Hon'ble CIT (A) also cited before me one more decision of jurisdictional tribunal delivered in Aug 2013 which was in my favour & also told me orally that I had a strong case.

However at the time of passing order, CIT (A) cited a decision of the same jurisidictional tribunal which was not in my favour & was delivered in May 2013 & dismissed my appeal by disallwoing my claim. This decision is still not available in the public domain - on the site of ITAT.

Further as a matter of fact - there were 3/4 other decisions of the same jurisidictional tribunal delivered between Apr 2013 to Sep 2013 - which were in my favour (- & are now available on ITAT website) but were not known to me at the time of hearing.

My Query - Was the CIT-A right in doing so? Are there any chances of success if I file Sec 154 application before the said Authority? OR shall I straightway approach the ITAT only?

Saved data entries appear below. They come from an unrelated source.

Simulation summary

monoclinic AlB₂N₃ (C2/m), at a pressure of 1 GPa by rev-vdW-DF2 => computed direct band gap 2.994 eV
trigonal PbBi₂O₆ (lead bismuth oxide) (P3̄1m), at a pressure of 7.5 GPa by r2SCAN => computed direct band gap 1.010 eV
LiIn2GaI4 (P2/m) by MN15 => computed direct band gap 2.393 eV
monoclinic PbGe₂SeTe₂ (Cm) by optB86b-vdW => computed direct band gap 0.645 eV
Lu2Cu2SrPbS6 (Amm2), on the lattice of Lu2Cu2SrPbSe6 by HISS => computed direct band gap 3.038 eV
orthorhombic CuGaO₂ (copper(I) gallium oxide) (Pna2₁), (010) biaxial strain, ε = -2.4% by HSE06 (remark: doubtful) => computed direct band gap 1.147 eV [measured: CuGaO2 (Pna21): optical gap 1.47 eV (at an unstated temperature, by diffuse reflectance, on a powder)]
triclinic C₅₂H₆₂Si₂ (P1̄), at a pressure of 1.5 GPa by HSE06+D3(BJ) => computed direct band gap 0.824 eV
ZrS3 (P21/m), +2.25% shear strain between [001] and [010] by DD-RSH-CAM => computed direct band gap 2.220 eV [measured: unstrained ZrS3 (ZrSe3 type, P21/m): smallest direct gap 2.57 eV (single crystal, E perpendicular to b, optical absorption)]
monoclinic Si₂H₄O₂SSe (Pc), at a pressure of 1 GPa by DD-RSH-CAM => computed direct band gap 5.745 eV
In2AlPAs2 (P3m1), at 3 GPa by revPBE0 => computed direct band gap 2.112 eV
tetragonal GaAl₄N₂P₃ (I4̄m2), -0.5% uniaxial strain parallel to [001] by HSE06 => computed direct band gap 0.633 eV, E(ε) − E(0) 0.100 meV/atom, σ (uniaxial, tension positive) -0.442 GPa
monoclinic NaSnF₂Br (P2₁/m), in the NaSnF₂Cl lattice by HSE06 => computed direct band gap 4.182 eV, hole effective mass (harmonic mean over directions) 1.162 m₀
orthorhombic SiI₃At (Pmn2₁), at a pressure of 2 GPa by r2SCAN+D3(BJ) => computed direct band gap 1.928 eV
trigonal Rb₃Cs₃Cd₆AsP₅ (P31m), -2.25% axial strain along [11̄00] at fixed cross-section by HSE06 => computed direct band gap 0.841 eV, E(ε) − E(0) 5.000 meV/atom, σ (uniaxial, tension positive) -2.003 GPa
trigonal Zr₃S₂Se₂Te₂ (P3̄m1), (0001) biaxial strain, ε = +1% by HSEsol => computed direct band gap 0.788 eV
2H-YCuO₂, (0001) biaxial strain, ε = -3% by PBEsol => computed direct band gap 2.736 eV
tetragonal Cd₂B₂SiO₇ (P4̄2₁m) by HSE06 => computed direct band gap 5.045 eV
orthorhombic Mg₂STe (Pmc2₁) by r2SCAN => computed direct band gap 2.781 eV
trigonal La₃Y₂LuO₉ (lanthanum yttrium lutetium oxide) (P3m1), (101̄0) biaxial strain, ε = -1.5% by HSE12s => computed direct band gap 5.193 eV
rhombohedral Mg₂ZrPbO₆ (magnesium zirconium lead oxide) (R3), in the Mg₂ZrSnO₆ lattice by HSE06 => computed direct band gap 4.281 eV
monoclinic Al₂Se₃S₂ (Cm), +1% uniaxial strain parallel to [010] by PBEsol => computed direct band gap 2.123 eV
orthorhombic In₅AlAs₄Sb₂ (Pmm2) by M11 => computed direct band gap 4.349 eV
triclinic C₄H₅N₃Te (P1̄) by r2SCAN+D3(BJ) => computed direct band gap 2.970 eV
Cs2SnCl3Br (I4mm) by GW (G₀W₀@HSE06) => computed direct band gap 3.128 eV
trigonal Na₂ThAs₂ (sodium thorium arsenide) (P3̄m1) by HSE06 => computed direct band gap 2.087 eV, Voigt–Reuss–Hill shear modulus 29.78 GPa, polycrystalline Young's modulus (Hill) 73.43 GPa, single-crystal elastic constant C11 100.1 GPa, single-crystal elastic constant C12 29.54 GPa, single-crystal elastic constant C13 26.51 GPa
rhombohedral C₄Cl₃CoO₄Si (R3) by DD-RSH-CAM => computed direct band gap 7.702 eV
monoclinic CCl₃F₃Si (C2/m), at a pressure of 1.5 GPa by HSE06+D3 => computed direct band gap 7.810 eV
triclinic BiSb₃P₄S₄ (P1) by HSE06+D3(BJ) => computed direct band gap 1.560 eV
triclinic AlSeF (P1̄), in the AlTeF lattice by DD-RSH-CAM => computed direct band gap 4.740 eV
tetragonal CsK₂AsO₄ (I4̄2m), +1% axial strain along [110] at fixed cross-section by PBEsol => computed direct band gap 3.480 eV
trigonal CuAlW₂O₈ (copper aluminum tungsten oxide) (P3̄m1) by PBEsol => computed direct band gap 1.721 eV
titanite-type CaGe2O5 (C2/c) by MVS => computed direct band gap 3.841 eV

First-principles data

- Al3BC3 in P63/mmc: diffusion Monte Carlo on cohesion (with LDA's fixed nodes) DMC cohesive energy 5.86 eV atom⁻¹
- AlBO3 in P21/c: diffusion Monte Carlo on cohesion (with LDA's fixed nodes) DMC cohesive energy 6.57 eV atom⁻¹
- B6As in Pmna: diffusion Monte Carlo on cohesion (with LDA's fixed nodes) DMC cohesive energy 5.62 eV atom⁻¹
- KScTe2 in R-3m: diffusion Monte Carlo on cohesion (with LDA's fixed nodes) DMC cohesive energy 4.01 eV atom⁻¹
- C9S in C2/m: diffusion Monte Carlo on cohesion (with LDA's fixed nodes) DMC cohesive energy 7.02 eV atom⁻¹
- Be4P2S in I-4m2: diffusion Monte Carlo on cohesion (with LDA's fixed nodes) DMC cohesive energy 3.86 eV atom⁻¹
- (NH4)2KSiF7 in P212121: diffusion Monte Carlo on cohesion (with LDA's fixed nodes) DMC cohesive energy 4.00 eV atom⁻¹
- CaSi2B2O8 in P-1: diffusion Monte Carlo on cohesion (with LDA's fixed nodes) DMC cohesive energy 6.40 eV atom⁻¹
formula  case  method  remark  E_des of the gaseous product [eV]
amorphous SiO2 with 4.1 OH per nm²  etch step (*O)SiF3 + PF5(g) → *OPF4 + SiF4(g) (PF5 breaking the last Si-O back bond; once the site has reacted with 2 HF), at the Si that starts bonded to F at 1.56, F at 1.57, F at 1.57 and O at 1.60 Å, whose 1.60 Å bond breaks, 1.45 nm² cell  HSE06-D3(BJ)//r2SCAN+rVV10  not checked against measurements; a better way to the gas may need less; one patch of a glass that a learned potential made; one site of one small amorphous model; the surface is metastable, as it has a lower form  0.23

No 154 can be done. Better approach ITAT well in time.apply stay as well for early hearing. and get issue settled in your favour. If,you let us know the issue, we may be able to help you more.

shobha nagrani

Sir, what is the issue involved on which there are so many conflicting judgements? Is it shares gain - capital or revenue?

As Pawan Sir has rightly stated, solution is to file appeal before the Hon'ble ITAT.


when a provision can be interpreted in two ways, the one which is beneficial to the assessee should be adopted as per APex Court decisions reported in 88 ITR 194, 89 ITR 236 and 289 ITR 641. This argument may be taken up in the case when an appeal is filed before ITAT and for that matter before any appellate authority when it is found that conflicting decisions are found on the same issue. 


I feel the ITAT being highest body in fact findings, the ITAT decides on the basis of facts keeping in view the law.  In each of the case cited by my colleague and the one suggested by the CIT may be distringuishable on facts and hence the contradictions.  One comes to conclusions based on the facts.  The ITAT tries to harmonise the concllusions with the conclusions based on facts.  The ITAT also has to keep the judicial precedents in view before relying on judgements.  Recently I heard high ranking official openly admitting that she is pro revenue and that too in front of the Chief Commissioner. The attitude of the CIT(A) could be prorevenue and hence one cannot expect justice from them.  The appellate proceedings before the CIT(A) in many cases is only a necessary hurdle to file appeal to ITAT.


Even without quoting the ITAT  decision, CIT can give the reason for the dis allowance, and the only way is to appeal. The question of section 154 does not arise, as there is no mistake apparent from the records and if the CIT (A) has not  followed any judgement of the ITAT, it is not a mistake .


If one is seeking solution to the problem raised by the initiator of the topic, then I agree with Mr.Srinivasan.  I feel the CIT(A) should not be arbitrary in his order brushing aside the precedents.  I would feel that this is gross insult to the intelligence of the courts/Tribunal.


High Courts have held that the ITAT has to consider the judgements, orders etc. cited by both the appellants and respondents during the course of hearing.  This rule should be equally applicable to the CIT(A)s also.  If they do not follow this healthy principles they should be hauled up.


Guj. H.C. Dattani & Co. Tax Appeal 847 / 2013. Dt. 21/10/13.

Held, Tribunal has to consider decisions cited and referred at the hearing prior to adjudication of any issue.